I like all of my professors so far. Psycology seems a bit weird but eh. The english lady sees dead people. Fun shit.
So she taught us this thing.
Anger is really another term for pain.
And i really have to agree with that.
its not so much that i was angry with jake for being an immature prick. i was just so hurt that he would write all that about me. that he would betray any trust in him that i had, not only as a lover but as a friend.
after maddy moved away everyone was all like i hate her. and i admit i was one of those who said it. but looking back on it i dont. i dont hate her. she hurt me and i was upset by it. but i got over it and it doesnt control me anymore.
i always told my dad that i hated him. i still do sometimes tell him that. but in reality i dont really hate him. i just felt hurt by him. hurt by the fact that he was never there. its not that i could ever hate my father but more that i was in pain because i thought he had abandoned me.

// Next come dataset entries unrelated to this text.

DFT results

- layer of atomic O on the Si-terminated NbSi2(10-12) surface, oxygen coverage 4.9 nm⁻²: rev-vdW-DF2 (remark: this method missed its lab check on pure metals) mean adsorption energy per O atom (O taken from gaseous H2O minus H2, negative if exothermic) -1.44 eV
- a layer of atomic O on the Al-terminated Al3Ta(110) surface, 10.0 O atoms/nm²: r2SCAN+rVV10 on rescaled rev-vdW-DF2 geometries (remark: the same calculation in rev-vdW-DF2 missed its lab check on pure metals; metastable, as a structure with one of the layer's atoms under the surface lies lower) mean adsorption energy per O atom (O taken from gaseous H2O minus H2, negative if exothermic) -1.66 eV
- a layer of atomic O on the Al-terminated Al3Ti(110) surface, 10.0 O atoms/nm²: rev-vdW-DF2 (remark: this method missed its lab check on pure metals; the layer reconstructs the surface, and other reconstructions may be lower; metastable, as a structure with one of the layer's atoms under the surface lies lower) mean adsorption energy per O atom (O taken from gaseous H2O minus H2, negative if exothermic) -1.87 eV
- layer of atomic O on the Si-terminated C54-TiSi2(111) surface, axes a < b < c, 10.3 O atoms/nm²: RPBE on rescaled rev-vdW-DF2 geometries (remark: the same calculation in rev-vdW-DF2 missed its lab check on pure metals; the clean surface is partly reconstructed; metastable, as a structure with one of the layer's atoms under the surface lies lower) mean adsorption energy per O atom (O taken from gaseous H2O minus H2, negative if exothermic) -0.88 eV
- layer of atomic O on the Ni-terminated δ-Ni2Si(100) surface, axes b < a < c, 9.6 O atoms/nm²: BEEF-vdW on rescaled rev-vdW-DF2 geometries (remark: the same calculation in rev-vdW-DF2 missed its lab check on pure metals; the clean slab may be magnetic; metastable, as a structure with another adatom moved lies lower) mean adsorption energy per O atom (O taken from gaseous H2O minus H2, negative if exothermic) 0.20 eV
- layer of atomic O on the Si-terminated tetragonal WSi2(112) surface, oxygen coverage 4.8 nm⁻²: rev-vdW-DF2 (remark: this method missed its lab check on pure metals) mean adsorption energy per O atom (O taken from gaseous H2O minus H2, negative if exothermic) -1.15 eV
- layer of atomic O on the Si-terminated tetragonal MoSi2(112) surface, oxygen coverage 4.8 nm⁻²: RPBE on rescaled rev-vdW-DF2 geometries (remark: the same calculation in rev-vdW-DF2 missed its lab check on pure metals) mean adsorption energy per O atom (O taken from gaseous H2O minus H2, negative if exothermic) -0.69 eV
- layer of atomic O on the Si-terminated TaSi2(10-12) surface, oxygen coverage 4.9 nm⁻²: RPBE on rescaled rev-vdW-DF2 geometries (remark: the same calculation in rev-vdW-DF2 missed its lab check on pure metals) mean adsorption energy per O atom (O taken from gaseous H2O minus H2, negative if exothermic) -1.04 eV
- layer of atomic O on the stepped Ir(211) surface, oxygen coverage 9.6 nm⁻²: r2SCAN+rVV10 on rescaled rev-vdW-DF2 geometries (remark: the same calculation in rev-vdW-DF2 missed its lab check on pure metals) mean adsorption energy per O atom (O taken from gaseous H2O minus H2, negative if exothermic) 0.69 eV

i guess thats the same way i felt about brenden too. with the abandonment. but he and i are okay now. and we're still friends and i still talk to maddy sometimes and the only person i dont have any contact with is jake.
maybe i hurt him too. i told him i didnt want to be with him. and when people are hurt they do stupid things. i think i can accept it now. i still do stupid things but i dont really care anymore.
so yeah.
that's what i learned today.
now i'm going to bed cause Kasey has to wake up at 8 tomorrow morning.